I'm defining an API that takes only well formed Str objects, meaning it would
only accept Str whose Unicode codepoints are all in the set
{0..0xD7FF,0xE000..0x10FFFF} and in particular there are no UTF-16 surrogate
characters, and it would do so as a yes/no stricture without coercing anything
outside of the set.
I am aware of how behind the scenes Perl 6 uses multiple levels of abstraction
for Str objects, and in particular may often use Normal Form G to utilize
codepoints above 0x10FFFF to be able to represent graphemes in constant space.
I have a few questions:
1. Do I even have to test the Str at all? Does Perl 6 guarantee that all Str
are well formed, such that for example if one tried to decode UTF-16 that
contained invalid surrogate codepoints (single ones or ones not properly paired
up) that this would fail early, or is it possible that a Str could be created
without fuss that contains the invalid surrogates? I suspect Perl 6' inherent
laziness would make passing through invalid codepoints more likely, but perhaps
that isn't the case.
2. Does Perl 6 ever have Str that are not internally in some normal form? That
is, if a file contains say a mixture of NFC and NFD, the actual codepoints will
be preserved at the start until some operation requires them to be in a normal
form? I'm thinking this may be a good case for laziness, eg you don't need
normal forms to just move data around, but it can help if you want to count
graphemes, so it only normalizes when such an operation happens.

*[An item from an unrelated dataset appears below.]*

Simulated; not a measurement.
{"formula": "TlZrS2F", "space_group": "P2_1/m", "property": "spin–orbit splittings at the band edges", "method": {"name": "r²SCAN with spin–orbit coupling", "program": "dft", "known_error": "In our tests on 11 semiconductors with no atom heavier than tellurium, r²SCAN's split-off energies were typically 5% under the measured ones (in Carrier and Wei, arXiv:cond-mat/0403409), while its gaps are usually too narrow, and its spin splittings have had only one test against measurement (Sakano et al., arXiv:1205.3005)."}, "notes": ["The bands, and so the gap, were made self-consistent with spin–orbit coupling, with no atom moved.", "The crystal has an inversion, which with time reversal keeps every level twofold, so no band's spins are split.", "Coordinates of k are in the reciprocal axes of the conventional cell.", "The remaining notes are on the crystal's structure and ground state.", "The gap in r²SCAN is typically 20 to 30% too narrow, by our tests."], "structure": {"cell": {"a": 7.87, "b": 3.725, "c": 8.613, "beta": 108.28}, "sites": [["Tl", "2e", 0.2193, 0.25, 0.3027], ["Zr", "2e", 0.3287, 0.25, 0.82], ["S", "2e", 0.6471, 0.25, 0.3704], ["S", "2e", 0.6765, 0.25, 0.9672], ["F", "2e", 0.0637, 0.25, 0.7524]], "relaxed_in": "r²SCAN", "starting_structure": "a calculated one from the Alexandria database"}, "values": {"r²SCAN_gap_without_the_coupling_eV": 1.45, "r²SCAN_gap_with_the_coupling_eV": 1.44, "valence_top_at": "zone-boundary point k = (0.5, 0, −0.5)", "conduction_bottom_at": "zone-boundary point k = (0.5, 0, −0.5)", "valence_spin_splitting_meV": 0, "valence_spin_splitting_coefficient_α_eV_Å": 0, "conduction_spin_splitting_meV": 0, "conduction_spin_splitting_coefficient_α_eV_Å": 0}, "ground_state": {"method": "r²SCAN", "program": "dft", "energy_above_hull_meV_per_atom": 20, "magnetic_order": "none"}, "notes_on_the_results": {"notes": ["Without the coupling, neither edge is a threefold level that lies clear of the other bands, so no split-off energy is given."]}, "run_times": {"this_property": ["r²SCAN+SOC single point with band energies (10 atoms, 36 k-points, with a search for the band edges over many further k-points): 5 s on 16 vCPUs (AMD EPYC)."]}}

3. If a Str can contain invalid surrogates or be wrong in some other way, what
is the best / most performant way to test that a Str is only valid? Context is
akin to a "Str where ..." and what we put in the "...".
4. How can I get the actual codepoints from a Str without normalizing them
first? I realize for typical use cases, explicitly using the NFC/NFD etc
methods, or "ords" which uses NFC, is the most correct, but if say I just want
what we already have, how would I do that? I realize the result may not be
particularly useful in the face of NFG.
For a wider context, I know that in other programming languages like .NET or
Java it is possible for their strings to have invalid surrogates, and I'm trying
to figure out if Perl 6 can have the same problem or not.
Thank you.
-- Darren Duncan